Let me just add some WP48 numbers to this roster.  Here is the starting line-up:

Toney Douglas: 0.083

Wilson Chandler: 0.092

Danilo Gallinari: 0.040

Amare Stoudemire: 0.170

Ronny Turiaf: 0.063

The Knicks do have Anthony Randolph off the bench, and Randolph – before he got hurt – posted a 0.153 WP48 with Golden State last year.  Randolph, though, plays the same position as Stoudemire.  So the Knicks have two players at power forward, and then nothing else.  Why would LeBron go to such a roster?  If he was going to fail to win titles, he could just stay in Cleveland and avoid the hassle of moving.

Yes, I know.  If LeBron would have come, then a number of other free agents might have come as well.  After all, LeBron is very persuasive.  That is why Chris Bosh decided to join LeBron in Cleveland.  Okay, maybe it is Dwyane Wade that is the persuasive one.

Let me close by noting that LeBron’s special last night was not the highlight of the summer TV schedule.  And I can understand why teams that missed out on LeBron are unhappy.  But I think that LeBron’s choice of Miami can be best explained by LeBron’s actual explanation.  He thinks he can win a title in Miami playing with Wade and Bosh.  And he is willing to accept less money to make this happen. 

- DJ

Does a Dynamic Trio Guarantee a Title?

As David Biderman noted in the Wall Street Journal, King James, Flash, and Chris Bosh (who needs a nickname) are maybe one of the best trios in NBA history.  Last season, James, Wade, and Bosh produced 56.7 wins [James 27.2, Wade 17.8, Bosh 11.7].  That mark – as the following table indicates — would have ranked 5th all-time for the top three players on a team since 1977.

Player performance is impacted by age.  If we factor in the impact of age – and how many games these players have played across their respective careers – we would expect this trio to produce 54.5 wins next season [LeBron 27.9, Wade 14.4, Bosh 12.2]. That would also be the 5th best mark for a trio. 

One might think that having a top trip guarantees a team a title (and certainly I am inclined to favor the Heat in 2010-11, although we still don’t know everyone’s roster). Only six of the top 20 trios, though, actually won a title.  All but one of these (the Lakers in 1980) employed Michael Jordan.  Five additional teams lost in the NBA Finals. So having a top trio does seem to lead to playoff success, although perhaps not as much as fans of Miami might like.

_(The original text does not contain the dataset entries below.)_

First-principles data

Pt2SnBi (space group Pmmn)
functional: PBEsol
ΔE_f: -0.43 eV per atom

zinc orthosilicate (Zn₂SiO₄) (space group #121), (101) face, t_film = 4.0 Å
functional: rigid-ion Morse (force field)
surface formation energy: 0.96 J m⁻²

Sc₄Ru₃Si (space group #123), neutral ruthenium-on-silicon antisite (Ru_Si), supercell of 32 atoms
functional: PBEsol
electronic DOS in a window of about ±0.4 eV centered on the Fermi energy: 0.594 states/eV per atom

TaVMo, (100) film, about 8 Å thick (on the ordered crystal's own axes), with Cr for the outermost V
functional: r2SCAN
remark: doubtful
electronic DOS in a window of about ±0.2 eV centered on the Fermi energy: 0.760 states/eV per atom
spin polarisation near the Fermi level: 25.75 %
largest on-site spin moment: 2.916 μB

Ti3MoGa2 (space group Cmmm)
functional: PBEsol
electronic DOS in a window of about ±0.2 eV centered on the Fermi energy: 0.428 states/eV per atom

YPt₄Ga₂Al (space group #166)
functional: rMS-RPBEl
electronic DOS in a window of about ±0.4 eV centered on the Fermi energy: 0.273 states/eV per atom

NpFe₄Al₈ (space group #139), silicon dopant on an aluminum site (Si_Al) (14-fold site), 12.5% Si doping
functional: r2SCAN+SOC
electronic DOS in a window of about ±0.4 eV centered on the Fermi energy: 0.561 states/eV per atom
net spin magnetisation per cell: 9.546 μB
largest on-site spin moment: 3.165 μB
max. abs. orbital moment on a single atom: 1.376 μB

Cd3Zn2SeTe4 (space group F222), Br substituting for Te (next to 2 Cd and 2 Zn), 1 in 12
functional: r2SCAN
cell length a: 6.297 angstrom
lattice parameter b: 6.289 angstrom
c-axis lattice parameter: 31.71 angstrom
average distance from the dopant site to its 4 nearest neighbors: 2.854 angstrom
ΔV_atom/V_atom: 0.877 %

r2SCAN gives Mn2CoBi3S6 (space group C2/m) (remark: doubtful) a bulk modulus of 73 GPa.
First-principles data

compound & symmetry & theory & cell volume per atom [Å³/atom] \\
\hline
ordered Sr0.5Ca0.5F & R-3m & r2SCAN & 23.0 \\
BeS4Zn3 & P-43m & HSE06 & 18.4 \\
Al3Hf3Ir2Rh & P-62m & r2SCAN+rVV10 & 16.8 \\
Ga2IrSc & P21/m & r2SCAN+SOC & 16.7 \\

That being said, this trio is much better than anything we saw last year. The top trio from last year was employed by the Cavaliers (James, Varejao, Mo Williams). This trio combined for 40.1 wins. The Lakers — who won the title — were led by Gasol, Odom, and Kobe. This trio produced 40.0 wins (ranked 2nd in the league).

And here is one more observation, that may or may not be applicable (but I like histoy, so I am throwing this out there).  As I noted in the comments just moments before we learned of LeBron’s destination, the construction of the 2010-11 Heat  reminds me of the 1996-97 Houston Rockets.  For those who don’t remember, the Rockets allocated a bit more than $19 million to Hakeem Olajuwon, Clyde Drexler, and Charles Barkley.  The remaining eleven players were paid about $7 million, with eight players earning the NBA minimum.  In 1995-96, Hakeem, Drexler, and Sir Charles combined to produce 45.2 wins.  And Drexler only played 52 games in 1995-96.  If you believed Drexler could play an entire season in 1996-97 – and maintain his per-minute performance – then one would expect this trio to combine for 50 wins. 

Unfortunately, that’s not what happened.  In 1996-97 this trio produced only 38.9 wins (Barkley  16.4, Drexler 12.4, and Olajuwon 10.0).  The remaining members of the team only produced 14.2 additional wins.  And the Rockets eventually fell to the Utah Jazz in the Western Conference finals.

It is important to note that Houston’s trio were all at least 33 years old. So unlike the Heat’s trio, age was a very big factor back in 1996 for the Rockets.  So perhaps what we saw in Houston 15 years ago is not entirely applicable.  Still, I thought I would just toss that historical episode out there for discussion.